It is with this in mind that I would like to point you to this article by Anthony Shadid of the Washington Post. Shadid is one of those journalists who dares to venture outside the Green Zone to capture the realities of everyday life in Iraq. Today he writes of Mohammed Hayawi, an Iraqi bookseller whose life ended far too soon:
After the invasion and the government's fall, Hayawi described himself much as other Iraqis did in that first uncertain year: as neither for Saddam nor happy with the Americans. He was angry, of course -- at the chaos, the insecurity, the lack of electricity.
"The American promises to Iraq are like trying to hold water in your hand," he told me in one conversation. "It spills through your fingers."
But he was never strident; he was filled with a thoughtfulness and reflection that survival in Iraq rarely permits these days.
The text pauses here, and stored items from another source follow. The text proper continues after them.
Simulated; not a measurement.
{"title": "CH₃Cl breaking its C–Cl bond, on bare Cu(111)", "sort": "an etchant's dissociation", "process": "chemical etching, by neutral molecules or atoms in a vacuum, with no ions, light or solvent", "equation": "the surface + CH₃Cl(g) → CH₃ (on 3 Cu) + Cl (on 3 Cu)", "notation": "A star marks an atom that is bound to the rest of the solid, a dot a dangling bond, and (g) one molecule or atom in the gas.", "surface": "bare Cu(111).", "molecules": ["CH₃Cl, chloromethane"], "series": [{"series": "A molecule breaks one of its bonds on a bare surface (the surface: bare Cu(111))", "what_changes": "the etchant", "here": "CH₃Cl"}, {"series": "A molecule breaks one of its bonds on a bare surface (the etchant: CH₃Cl)", "what_changes": "the surface and its site", "here": "bare Cu(111)"}], "method": {"slab": "The slab was cut from the bulk crystal, with 4 atomic layers. The lowest 2 are held at the bulk's places. For this record DFT relaxed all but the 32 held atoms of the slab's 64 (Cu₆₄), in a periodic cell of 10.07 by 10.07 Å at 120° (0.88 nm²) that is 22.5 Å high.", "dft": "Plane-wave PAW DFT, with a cutoff of 510 eV (around which the plane waves fade out), a 4×4 mesh of k-points shifted from Γ by 0.5 and 0.5 of a step, Gaussian smearing of 0.2 eV and a dipole correction. Each gas is one molecule in a box, at the same cutoff. Structures were converged on r²SCAN+rVV10's own forces, to 0.03 eV/Å unless a doubt says otherwise, by our optimiser, in which a learned potential only chooses the next point. Each energy is then a single point with a search for lower electronic states, magnetic ones included. The values in rev-vdW-DF2 and RPBE are such single points on r²SCAN+rVV10's structures, and not those methods' own minima or saddles. RPBE has no dispersion term, so can put a state that dispersion binds, as it does a large adsorbed molecule, far too high.", "search": "Paths were searched with the potential PET-MAD (PET-MAD-S 1.6, learned from r²SCAN without spin), with D3(BJ) added. From 2 choices of reacting atoms it relaxed 111 poses with the bonds half made, tried to climb from 18 of them to saddles, and drove the bonds from 10 other starts, and found 27 paths, repeats included. The choices were of these sorts: with only Cl drawn to Cu; with Cl drawn to Cu and C to Cu. 8 of the lowest paths were then tried in DFT. The record gives one that runs downhill from the gas if there is one, and otherwise the lowest, preferring those without side reactions. Each saddle has a negative curvature in DFT, and was followed down on both sides. A lower path, or another reaction altogether, may exist. Any barrier between the gas and the path's start wasn't searched for in DFT. Beside those counts, a second search from 34 new starts, with another learned potential, offered DFT two further paths.", "zero_point_terms": "They are harmonic, from the vibrations of 7 atoms at and around the reacting bonds, with all the others held.", "warnings": "The optimiser's points go through the program's interface for dynamics, which can warn of a trajectory's energy whenever the search jumps to an unrelated structure. A real change of electronic state at a given structure shows against its single point, and is then listed as a doubt."}, "known_errors": ["This sort of step hasn't been checked against measurements. Where 19 saddles from the same search were set against experiments, mostly for small molecules on silicon and metals, r²SCAN+rVV10's energy from the gas was off by 0.38 eV on average (76% of their mean size), and too low in 18. In a related check of 14 measured bonds of H, O, Cl and I atoms to metals, r²SCAN+rVV10 overbound by a mean 12% (28% in the four with a halogen), where RPBE erred by 5%.", "In a random 32 steps with a whole barrier, a harder search from another seed moved that by a mean 0.02 eV (2%), and lowered no highest saddle by over 0.05 eV. Of eight with a partial or stray path, it lowered one by 1.05 eV (75% of those barriers' mean). Of 11 with no barrier, it gave a saddle in one. Of 127 steps that were searched with several choices of relay for the proton, which can't change the reaction energy, missed lower forms made that differ by over 0.1 eV (15% of its mean size) in seven, and by over 0.4 eV in two.", "Energies are electronic ones, extrapolated to no smearing, with no zero-point, thermal or entropy terms and no spin–orbit coupling. They hold for this slab and coverage, and the slab's size wasn't varied for this case."], "reacting_bonds": {"mechanism_searched": "One C–Cl bond parts. The halves were drawn towards open atoms of the surface, but are free to end anywhere, or to part further.", "site_and_mechanism": "with Cl drawn to Cu and C to Cu", "bonds_to_break": ["Cl69–C65"], "pairs_that_the_search_drew_together": ["Cu49–Cl69", "Cu50–C65"]}, "outcome": "One saddle was found on the path.", "values": [{"quantity": "barrier", "definition": "The energy of the saddle less that of the path's start.", "eV": {"r²SCAN+rVV10": 0.71, "rev-vdW-DF2": 0.76, "RPBE": 0.83}, "agreement": "The slab's 2 methods with dispersion span 0.05 eV, or 7% of r²SCAN+rVV10's value.", "zero_point_term_to_add_eV": {"r²SCAN+rVV10": -0.11}}, {"quantity": "saddle's energy from the gas", "definition": "The energy of the saddle less that of the reactants apart. It's negative where the saddle lies below the gas's level.", "eV": {"r²SCAN+rVV10": 0.26, "rev-vdW-DF2": 0.46, "RPBE": 1.09}, "agreement": "The slab's 2 methods with dispersion agree on the sign, and span 0.20 eV, or 77% of r²SCAN+rVV10's value. RPBE, without dispersion, has the same sign as r²SCAN+rVV10.", "zero_point_term_to_add_eV": {"r²SCAN+rVV10": 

dose": [4.5, 7.7, 10, 20, 20, 20, 20], "at_125_°C_where_the_cycles_give_no_growth": {"left_on_each_nm2": {"CO*": 9.5, "I*": 7.0, "H*": 4.1, "CCHCHCHC*": 0.55}, "most_limiting_step": "CO* → CO(g), in the dose and purge of RhCp(CO)2. Its barrier on the bare face is 2.30 eV. Made ten times faster both ways, it raises the growth a few cycles later from 0.15 to 0.47, the most of 10 tried that pile up no residue. Over the last 20 of 200 more cycles the mean growth is 0.41 with that haste, and 0.14 without."}}, "optB88-vdW": {"outcomes": {"50 °C": "no growth of Rh, with solid RhI3 favoured", "75 °C": "no growth of Rh, with solid C favoured", "100 to 300 °C": "self-limited growth, with solid C favoured", "325 to 650 °C": "self-limited growth"}, "°C": [100, 150, 200, 250, 300, 350, 400], "Rh in a cycle": [0.25, 0.6, 0.23, 1.8, 5.7, 5.4, 4.4], "Rh from the precursor alone, with no sink for its carbon": [0.021, 0, 0, 0, 0, 0, 0], "Rh from the precursor alone, if its residues can form solids, and its carbon graphite, with no barrier": [0.021, 0, 0, 0, 0, 0.0092, 0.32], "still_changing_in_the_last_cycle": "175 to 200 °C", "C left in broken ligands by its first dose": [1.2, 14, 20, 20, 20, 20, 20], "at_75_°C_where_the_cycles_give_no_growth": {"left_on_each_nm2": {"CO*": 11, "I*": 7.0, "CCHCHCHC*": 0.21}, "most_limiting_step": "CO* → CO(g), in the dose and purge of RhCp(CO)2. Its barrier on the bare face is 2.00 eV. Made ten times faster both ways, it raises the growth a few cycles later from 0.096 to 0.58, the most of 9 tried that pile up no residue. Over the last 20 of 200 more cycles the mean growth is 0.38 with that haste, and 0.1 without."}}, "RPBE": {"outcomes": {"50 °C": "no growth of Rh", "75 °C": "self-limited growth", "100 to 250 °C": "no growth of Rh, with solid C favoured", "275 to 425 °C": "self-limited growth, with solid C favoured", "450 to 650 °C": "self-limited growth"}, "°C": [100, 150, 200, 250, 300, 350, 400], "Rh in a cycle": [0, 0, 0.031, 0.13, 0.64, 1.4, 2.2], "Rh from the precursor alone, with no sink for its carbon": [0.012, 0.0084, 0, 0, 0.0052, 0, 0], "Rh from the precursor alone, if its residues can form solids, and its carbon graphite, with no barrier": [0.012, 0.0084, 0, 0, 0.067, 0.91, 4.0], "still_changing_in_the_last_cycle": "75 and 150 to 200 °C", "C left in broken ligands by its first dose": [1.1, 8.5, 11, 13, 13, 13, 13], "at_50_°C_where_the_cycles_give_no_growth": {"left_on_each_nm2": {"CO*": 7.7, "I*": 4.9}, "most_limiting_step": "CO* → CO(g), in the dose and purge of HI. Its barrier on the bare face is 1.58 eV. Made ten times faster both ways, it raises the growth a few cycles later from 0.058 to 0.27, the most of 8 tried that pile up no residue. Over the last 20 of 200 more cycles the mean growth is 0.27 with that haste, and 0.058 without."}}, "rev-vdW-DF2, if every adsorbate crowds every other": {"50 to 75 °C": "no growth of Rh", "100 °C": "no growth of Rh, with solid C favoured", "125 °C": "no growth of Rh", "150 °C": "no growth of Rh, with solid C favoured", "175 °C": "self-limited growth, with solid C favoured", "200 to 250 °C": "no growth of Rh, with solid C favoured", "275 to 300 °C": "self-limited growth, with solid C favoured", "325 to 650 °C": "self-limited growth"}, "rev-vdW-DF2, if a metal atom can join or leave the film with one halogen, as at a kink": {"50 to 75 °C": "no growth of Rh", "100 to 275 °C": "self-limited growth, with solid C favoured", "300 to 650 °C": "self-limited growth"}}, "one_simulated_cycle": {"about": "Cycle 3 of rev-vdW-DF2's simulation at 350 °C, on each nm². Only the largest amounts are given.", "doses": [{"dose": "RhCp(CO)2", "gases_given_off_less_taken_up": {"CO(g)": 11, "RhCp(CO)2(g)": -5.5, "H2(g)": 3.2, "CpH(g)": 1.5}, "left_after_its_purge": {"I*": 4.3, "CCHCHCHC*": 3.9, "CCHCHC*": 0.059}}, {"dose": "HI", "gases_given_off_less_taken_up": {"HI(g)": -41000, "H2(g)": 21000, "I2(g)": 21000, "I(g)": 3.1, "C2H2(g)": 0.11, "CpH(g)": 0.0089}, "left_after_its_purge": {"I*": 6.6, "CCHCHCHC*": 3.5, "CCHCHC*": 0.57}}, {"dose": "H2", "gases_given_off_less_taken_up": {"H2(g)": -30, "CH4(g)": 16, "HI(g)": 2.4, "CpH(g)": 0.53, "C2H4(g)": 0.3}, "left_after_its_purge": {"I*": 4.3, "C*": 0.07}}]}, "simulated_window_up_to_400_°C": {"rev-vdW-DF2": "300 to 400 °C", "r²SCAN+rVV10": "150 to 175 and 225 to 400 °C", "optB88-vdW": "325 to 400 °C", "RPBE": "75 °C", "agreement": "All have one, but no temperature is in all of them.", "rev-vdW-DF2, if every adsorbate crowds every other": "325 to 400 °C", "rev-vdW-DF2, if a metal atom can join or leave the film with one halogen, as at a kink": "300 to 400 °C", "what the precursor's own deposition leaves of each window if its carbon can also become graphite with no barrier": {"rev-vdW-DF2": "300 to 400 °C", "r²SCAN+rVV10": "150 to 175 and 225 to 400 °C", "optB88-vdW": "325 to 400 °C", "RPBE": "75 °C"}, "caveat": "Within rev-vdW-DF2's window, a long dose of the precursor by itself favours solid C. It might go on decomposing on that solid, which the model can't show, so a real window may end far lower.", "solids_within_a_cycle": "At 350 °C rev-vdW-DF2 favours solid C after RhCp(CO)2, by 1.08 eV an atom; and C after HI, by 0.84 eV an atom. The model keeps such atoms on top, for another dose to remove, so a real film may be less pure, or that solid.", "self-limited growth, without the window's other conditions": {"rev-vdW-DF2": "100 to 400 °C", "r²SCAN+rVV10": "150 to 175 and 225 to 400 °C", "optB88-vdW": "100 to 400 °C", "RPBE": "75 and 275 to 400 °C"}}}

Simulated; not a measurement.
{"formula": "Ti4Pd5Cu", "space_group": "P4/mmm", "property": "Bader charges", "method": {"name": "r²SCAN, with Bader's analysis of the density", "program": "our DFT code", "known_error": "In our tests on over 100 crystals, our DFT code's and VASP's mean charges of an element differed by 0.01 e in the median, and by about 0.3 e at most, in perchlorates, where our DFT code's match a calculation with all the electrons."}, "notes": ["Sites are numbered by element in the order of the structure's list, and are given only where an element's atoms differ by 0.05 e or more.", "A Bader charge is not an oxidation state: in a salt it's usually smaller, and in an alloy it also counts how the atoms share the space.", "Our own script averages the atoms' charges, and gives any maximum of the density on a bond between two like atoms of a non-metal or metalloid to those atoms.", "Electrons between the atoms, as in an electride, count as an atom's unless the density has a maximum there.", "The remaining notes are on the crystal's structure and ground state.", "r²SCAN can give a metal moments that are too large, or that the real one lacks, and can choose the wrong order."], "structure": {"cell": {"a": 3.302, "c": 13.949}, "sites": [["Ti", "2g", 0, 0, 0.1036], ["Ti", "2g", 0, 0, 0.308], ["Pd", "1c", 0.5, 0.5, 0], ["Pd", "2h", 0.5, 0.5, 0.2019], ["Pd", "2h", 0.5, 0.5, 0.4033], ["Cu", "1b", 0, 0, 0.5]], "relaxed_in": "r²SCAN", "starting_structure": "a calculated one from the Alexandria database"}, "values": {"mean_charges_e": {"Ti": 1.4, "Pd": -1.12, "Cu": 0.02}, "charges_of_unlike_sites_e": {"Ti1": 1.35, "Ti2": 1.45, "Pd1": -1.32, "Pd2": -1.32, "Pd3": -0.82}, "mean_basin_volumes_Å3": {"Ti": 10.3, "Pd": 19.7, "Cu": 12.6}}, "ground_state": {"method": "r²SCAN", "program": "our DFT code", "energy_above_hull_meV_per_atom": 83, "magnetic_order": "antiferromagnetic"}, "run_times": {"this_property": ["Our DFT code, r²SCAN single point with Bader charges (20 atoms, 288 k-points, spin-polarised): 51 s on 16 vCPUs (AMD EPYC)."]}}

HSE06's band edges, in eV", "methods_and_checks": ["Each is a shorted, periodic stack of one domain at 0 K, relaxed in r²SCAN+rVV10 in VASP from interfaces that the learned potential PET-MAD proposed. The other methods are single points on that structure. The electrodes are strained onto the film, by amounts and in cells that can differ between members. An alloy is one ordered arrangement. A barrier is the distance from the Fermi level to the film's band edge, extrapolated to its outermost cations along the straight line of the electrostatic potential at its middle's atoms, whose slope is the field. The values with HSE06's edges are r²SCAN+rVV10's, moved by HSE06's shift of the edge in the film's bulk, so for one bulk their changes are r²SCAN+rVV10's own. These ideal interfaces miss our marks against measured ones, which are rough, oxidised and full of defects. So far 46 barriers with HSE06's edges are a mean of 0.5 eV (22%) off, and their changes between electrodes 0.4 eV (92%), with 75% of signs right. In GaN the Fermi level always came out too near the valence band, by up to 1.2 eV. In our own tests, HSE06 in the whole stack differed from its edges alone by a mean of 0.14 eV, and by up to 0.5 (16%). An electrode twice as thick moved two stacks' barriers by up to 0.07 eV (3%), and Quantum ESPRESSO matched VASP's PBEsol barriers to a mean of 0.01 eV (under 1%). Faces of nearly the same energy can have very different barriers, and the search can miss a lower one. In 19 cases that were searched again, 17 ended within 0.04 J/m² and about 0.2 eV (11%) in their barriers. Two, on NbN and TaC, differed by 0.5 and 0.9 J/m², the first with a barrier 0.8 eV (24%) away. Between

Hayawi resented the occupation but voted in the elections the United States backed. He was a devout Muslim, but feared the rise of religion in politics. In his bookstore, once-banned titles by Shiite clerics, imported from Iran, vied with books by radical Sunni clerics, among them Muhammad Abdel-Wahab, the 18th-century godfather of Saudi Arabia's brand of Islam. Profit may have inspired his eclectic mix, but Hayawi also seemed to be making a statement: Mutanabi Street, his Baghdad and his Iraq would respect their diversity.